A post this morning over on Social Media Today talks about how Twitter has an inherent edge over Facebook as an advertising medium. It says that “people do not go to Facebook expecting to see ads.”

I disagree. People expect to see ads on Facebook; they just don’t plan to be clicking on them … and are you suggesting that people go to Twitter expecting to see ads? (Or, at least, more so than they expect to see ads on Facebook?)

It feels like Facebook and Twitter have been with us forever, but it hasn’t really been that long at all. Facebook launched in 2004 while Twitter launched in July 2006.
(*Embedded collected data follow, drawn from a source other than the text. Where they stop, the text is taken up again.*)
{"compound": "(0 0 1)-oriented Ag3 In1 surface", "space_group": "Pmmn, #59", "system": "15.3 Å film", "method": "DFT-PBEsol", "density of states N(E) averaged over approximately EF ± 0.2 eV [states/eV per atom]": 0.265}
{"compound": "Pt4 Se5 Te5 Ti1", "space_group": "P3m1, #156", "system": "neutral point defect Ti_{i}, 45-atom cell", "method": "vdW-DF-C09", "density of states N(E) averaged over approximately EF ± 0.4 eV [states/eV per atom]": 0.466, "spin polarization near the Fermi level [%]": 5.73, "cell spin magnetic moment [μB]": 1.093, "largest atomic spin magnetic moment [μB]": 0.485}
{"compound": "Ga1 In3 N6 Sc2", "space_group": "C2/m, #12", "system": "neutral point defect Va_{N} (next to 1 Ga, 4 In and 1 Sc), 36-atom cell", "method": "DFT-r2SCAN", "average displacement of first-nearest-neighbor atoms away from the defect site [Å]": 0.010, "maximum host-atom displacement [Å]": 0.285}
{"compound": "Co2 Dy1 Si2", "space_group": "I4/mmm, #139", "method": "DFT-HSE06", "total magnetic moment per atom [Bohr magnetons per atom]": 1.01}
{"compound": "Al2 Ga1 In3 P6", "space_group": "Cm, #8", "system": "neutral point defect Va_{Al} (site 1 of 2), 36-atom cell", "method": "DFT-r2SCAN", "average displacement of first-nearest-neighbor atoms away from the defect site [Å]": -0.671, "maximum host-atom displacement [Å]": 2.278}
{"compound": "Hf2 Nb1 Sb1", "space_group": "P4/mmm, #123", "system": "point defect Ta_{Nb}, 1 in 8", "method": "DFT-r2SCAN", "density of states N(E) averaged over approximately EF ± 0.4 eV [states/eV per atom]": 0.614}
{"compound": "MgSc3Fe8", "space_group": "R3m", "system": "neutral Mg-on-Sc antisite (next to 12 Fe, 1 Mg and 3 Sc), 36-atom cell", "method": "DFT-r2SCAN", "average displacement of first-nearest-neighbor atoms away from the defect site [Å]": 0.000, "maximum host-atom displacement [Å]": 0.020}
{"compound": "Co2GaAl", "system": "(110) film, about 8 Å thick", "method": "DFT-PBEsol", "work function φ [eV]": 4.95}
{"compound": "Fe1 Pd6 Zn5", "space_group": "C2/m, #12", "method": "BEEF-vdW", "remark": "doubtful: it includes the strain energy of another functional's geometry", "formation enthalpy [eV/atom]": -0.43}
{"compound": "MgBeZn2Te4", "space_group": "P3m1", "system": "(11-20) surface, 4.2 Å film", "method": "DFT-HSE06", "computed VBM–CBM gap [eV]": 3.78}
{"compound": "(1 0 0)-oriented Ca4 N1 Sb2 surface", "space_group": "I4/mmm, #139", "system": "7.1 Å film", "method": "DFT-r2SCAN", "surface formation energy [J/m2]": 0.83}
{"compound": "KNaCu2Te2", "space_group": "P-3m1", "system": "(11-20) surface, 6.6 Å film", "method": "MACE-MPA-0 (machine-learned potential)", "surface formation energy [J/m2]": 0.36}
{"compound": "Cu1 Se1 Tl1", "space_group": "P4/nmm, #129", "system": "neutral point defect Va_{Se}, 24-atom cell", "method": "rev-vdW-DF2", "computed width of the largest electronic gap close to EF [eV]": 0.239, "computed highest occupied to lowest unoccupied eigenvalue gap [eV]": 0.239, "observed": "Cu1 Se1 Tl1 (P4/nmm): band gap = 0.56 eV (polycrystal, doped, Arrhenius fit of Hall carrier density)"}
{"compound": "(0 1 0)-oriented Co1 Ni3 Pd1 surface", "space_group": "Cm, #8", "system": "7.6 Å film", "method": "DFT-HSE06", "remark": "doubtful: the cells may be in different spin or electronic states, so their differences needn't come from the stated change", "density of states N(E) averaged over approximately EF ± 0.2 eV [states/eV per atom]": 0.200, "spin polarization near the Fermi level [%]": 12.21, "largest atomic spin magnetic moment [μB]": 2.424}
{"compound": "(10-10)-oriented Ni1 Rh2 Zn3 surface", "space_group": "P-3m1, #164", "system": "7.2 Å film", "method": "DFT-PBEsol", "work function φ [eV]": 4.70}
{"compound": "CaTaGe", "space_group": "P4/nmm", "system": "(101) surface, 7.2 Å film", "method": "DFT-PBEsol", "surface formation energy [J/m2]": 1.77}
{"compound": "B2 Ni2 Pd1 Ru1", "space_group": "Fmm2, #42", "method": "BEEF-vdW", "remark": "doubtful: the average over energy may be far from the value at the Fermi level itself, and can even change the other way", "density of states N(E) averaged over approximately EF ± 0.4 eV [states/eV per atom]": 0.713}
{"compound": "Hg2Zn4S2TeSe3", "space_group": "Cm", "method": "Stillinger-Weber (force field)", "modulus of rigidity (Hill average) [GPa]": 27.75, "Hill Young's modulus EH [GPa]": 73.62, "highest zone-center phonon frequency of the computed cell [1/cm]": 420.0, "E_mix (ref. HgZn2SSe2 and HgZn2STe2, both P3m1) [meV/atom]": 3.41, "polycrystalline Poisson's ratio ν (Hill average)": 0.327, "aggregate compressional wave velocity VP [km/s]": 4.172}
{"compound": "Mo4Pd7Pt", "space_group": "C2", "method": "DFT-r2SCAN", "density of states N(E) averaged over approximately EF ± 0.4 eV [states/eV per atom]": 0.630, "E_mix (ref. MoPt2 and MoPd2, both Immm) [meV/atom]": -7.737}
{"compound": "(0 0 1)-oriented Nb1 Ti2 surface", "space_group": "I4/mmm, #139", "system": "8.7 Å film", "method": "r2SCAN+SOC", "density of states N(E) averaged over approximately EF ± 0.2 eV [states/eV per atom]": 1.732}
{"compound": "Co1 Fe1 Ti1 V1", "space_group": "F-43m, #216", "method": "PBEsol+DMFT", "maximum long-time d-shell magnetic moment in the paramagnetic phase [μB]": 0.716, "maximum short-time (τ = 0) d-shell moment [μB]": 1.964}
{"compound": "(1 0 0)-oriented Mo2 O6 W1 surface", "space_group": "P42/mnm, #136", "system": "9.8 Å film", "method": "DFT-r2SCAN", "density of states N(E) averaged over approximately EF ± 0.2 eV [states/eV per atom]": 0.332}
{"compound": "(11-20)-oriented Ba1 Ca1 Ga1 Ir1 surface", "space_group": "R3m, #160", "system": "4.3 Å film", "method": "r2SCAN+D3(BJ)-ATM+SOC", "density of states N(E) averaged over approximately EF ± 0.2 eV [states/eV per atom]": 0.660}
{"compound": "SnGeSe2", "space_group": "Cm", "system": "neutral Ge-on-Se antisite (site 1 of 8), 48-atom cell", "method": "DFT-PBEsol", "average displacement of first-nearest-neighbor atoms away from the defect site [Å]": -0.137, "maximum host-atom displacement [Å]": 0.186}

Simulation summary

When a (112)-oriented surface of LaGa<sub>2</sub> (I4<sub>1</sub>/amd, No. 141) is calculated with r2SCAN, the surface formation energy is 0.95 J m⁻².

We ran r2SCAN on a (001)-oriented surface of NaNi<sub>2</sub>As<sub>2</sub> (C2/m, No. 12) (alternative termination, non-spin-polarized) and found that its surface formation energy is 0.53 J m⁻².

We ran r2SCAN on the (111) surface of AuBe (Pm-3m) and found that its surface formation energy is 1.15 J m⁻².

When a (001)-oriented surface of Ba<sub>2</sub>NiP (Amm2, No. 38) (ISPIN = 1) is calculated with r2SCAN, the surface formation energy is 0.33 J m⁻².

When a (10-12)-oriented surface of HoAuSi (P6<sub>3</sub>mc, No. 186) is calculated with r2SCAN, the surface formation energy is 1.25 J m⁻².

When a (110)-oriented surface of CaAu<sub>2</sub> (I4/mmm, No. 139) is calculated with r²SCAN+rVV10, the surface formation energy is 0.81 J m⁻².

We ran PBE on the (001) surface of CsRh2Pb6 (P4/mbm) and found that its surface formation energy is 0.18 J m⁻².

We ran r²SCAN+rVV10 on a (010)-oriented surface of Th<sub>3</sub>Si<sub>5</sub>Te (Ama2, No. 40) and found that its surface formation energy is 0.35 J m⁻².

When the (221) surface of TiRh3H (Pm-3m) is calculated with r²SCAN+rVV10, the surface formation energy is 2.78 J m⁻².

We ran r2SCAN on a (10-11)-oriented surface of Ta<sub>6</sub>CN<sub>2</sub> (P-31m, No. 162) and found that its surface formation energy is 3.01 J m⁻².

We ran r²SCAN+rVV10 on a (001)-oriented surface of Pd<sub>3</sub>PaSe<sub>4</sub> (P4<sub>2</sub>/mmc, No. 131) and found that its surface formation energy is 0.64 J m⁻².

When a (20-21)-oriented surface of Sm<sub>3</sub>Ni<sub>2</sub>RuAl<sub>3</sub> (P-62m, No. 189) (ISPIN = 1) is calculated with r2SCAN, the surface formation energy is 1.33 J m⁻².

We ran r²SCAN+rVV10 on a (111)-oriented surface of Ta<sub>2</sub>MoAu (Fm-3m, No. 225) and found that its surface formation energy is 2.73 J m⁻².

When a (10-10)-oriented surface of 2H-aluminum phosphide is calculated with r²SCAN+rVV10, the surface formation energy is 1.04 J m⁻².

We ran r²SCAN+rVV10 on the (001) surface of CsTlF2 (P21/m) and found that its surface formation energy is 0.22 J m⁻².

We ran r2SCAN on a (0001)-oriented surface of Er<sub>5</sub>Pt<sub>4</sub> (R-3m, No. 166) and found that its surface formation energy is 0.95 J m⁻².

We ran r2SCAN on the (100) surface of SrPtP (P21/c) and found that its surface formation energy is 0.72 J m⁻².

When the (010) surface of NaNb2O4 (Pmm2) (another cut) is calculated with r2SCAN, the surface formation energy is 0.97 J m⁻².

We ran r2SCAN on a (100)-oriented surface of Mg<sub>2</sub>Ga (I4/mmm, No. 139) and found that its surface formation energy is 0.63 J m⁻².

We ran r2SCAN on a (10-11)-oriented surface of titanium monosulfide (P-6m2, No. 187) and found that its surface formation energy is 1.57 J m⁻².

When a (0001)-oriented surface of Ta<sub>2</sub>In<sub>2</sub>C (R-3m, No. 166) is calculated with r2SCAN, the surface formation energy is 0.84 J m⁻².

We ran r2SCAN on a (100)-oriented surface of BaSi<sub>2</sub>P<sub>2</sub>ON<sub>6</sub> (Pmn2<sub>1</sub>, No. 31) (same facet, different termination) and found that its surface formation energy is 1.25 J m⁻².

When a (100)-oriented surface of CsBa<sub>4</sub>Pt<sub>4</sub>Au (Cm, No. 8) is calculated with PBE, the surface formation energy is 0.11 J m⁻².

We ran r2SCAN on a (001)-oriented surface of HfPt<sub>2</sub> (I4/mmm, No. 139) and found that its surface formation energy is 1.77 J m⁻².

We ran r²SCAN+rVV10 on the (0001) surface of Y6H8Se5 (R3m) and found that its surface formation energy is 0.40 J m⁻².

We ran r2SCAN on a (001)-oriented surface of BaPr<sub>3</sub>Ni<sub>4</sub> (P2<sub>1</sub>/m, No. 11) (ISPIN = 1) and found that its surface formation energy is 0.30 J m⁻².

When a (0001)-oriented surface of LaNi<sub>2</sub> (P6/mmm, No. 191) (ISPIN = 1) is calculated with PBE, the surface formation energy is 1.33 J m⁻².

When the (111) surface of CaPt3B (Pm-3m) is calculated with r²SCAN+rVV10 (remark: perhaps lowered by a distortion), the surface formation energy is 1.25 J m⁻².

We ran r²SCAN+rVV10 on the (010) surface of NbSn2 (Fddd) and found that its surface formation energy is 1.40 J m⁻².

We ran PBE on a (111)-oriented surface of KPt<sub>2</sub> (Fd-3m, No. 227) and found that its surface formation energy is 0.73 J m⁻².

When a (201)-oriented surface of KSiHS (Pnma, No. 62) is calculated with r²SCAN+rVV10 (remark: perhaps lowered by a distortion), the surface formation energy is 0.46 J m⁻².

We ran r2SCAN on a (116)-oriented surface of SrPd<sub>2</sub>As<sub>2</sub> (I4/mmm, No. 139) and found that its surface formation energy is 0.71 J m⁻².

Still and all, there’s evidently a vast divide between social media experts, who preach interaction and conversation at every available soapbox, and marketers, who’ve never met a method of interrupting people they didn’t embrace.

When, oh when, will marketers as a whole wake up and realize that interruption sucks when it comes to social media?

Instead of thinking “How can we trick someone into seeing our ad?” or “How can we make it harder for someone to close the popup window that contains our ad?” (those light-gray buttons on clear backgrounds are really getting old, people), marketers need to be thinking, “How can we engage people?” and “How can we provide the tools and materials that make it easy for our most passionate customers to spread the word about us?”

Because as far as I can tell, we’re still in pretty much the same place we were about five or six years ago.

Haven’t marketers learned anything in that time?

Takeaway for marketers: Stop thinking print and television. Get with the program, already, willya?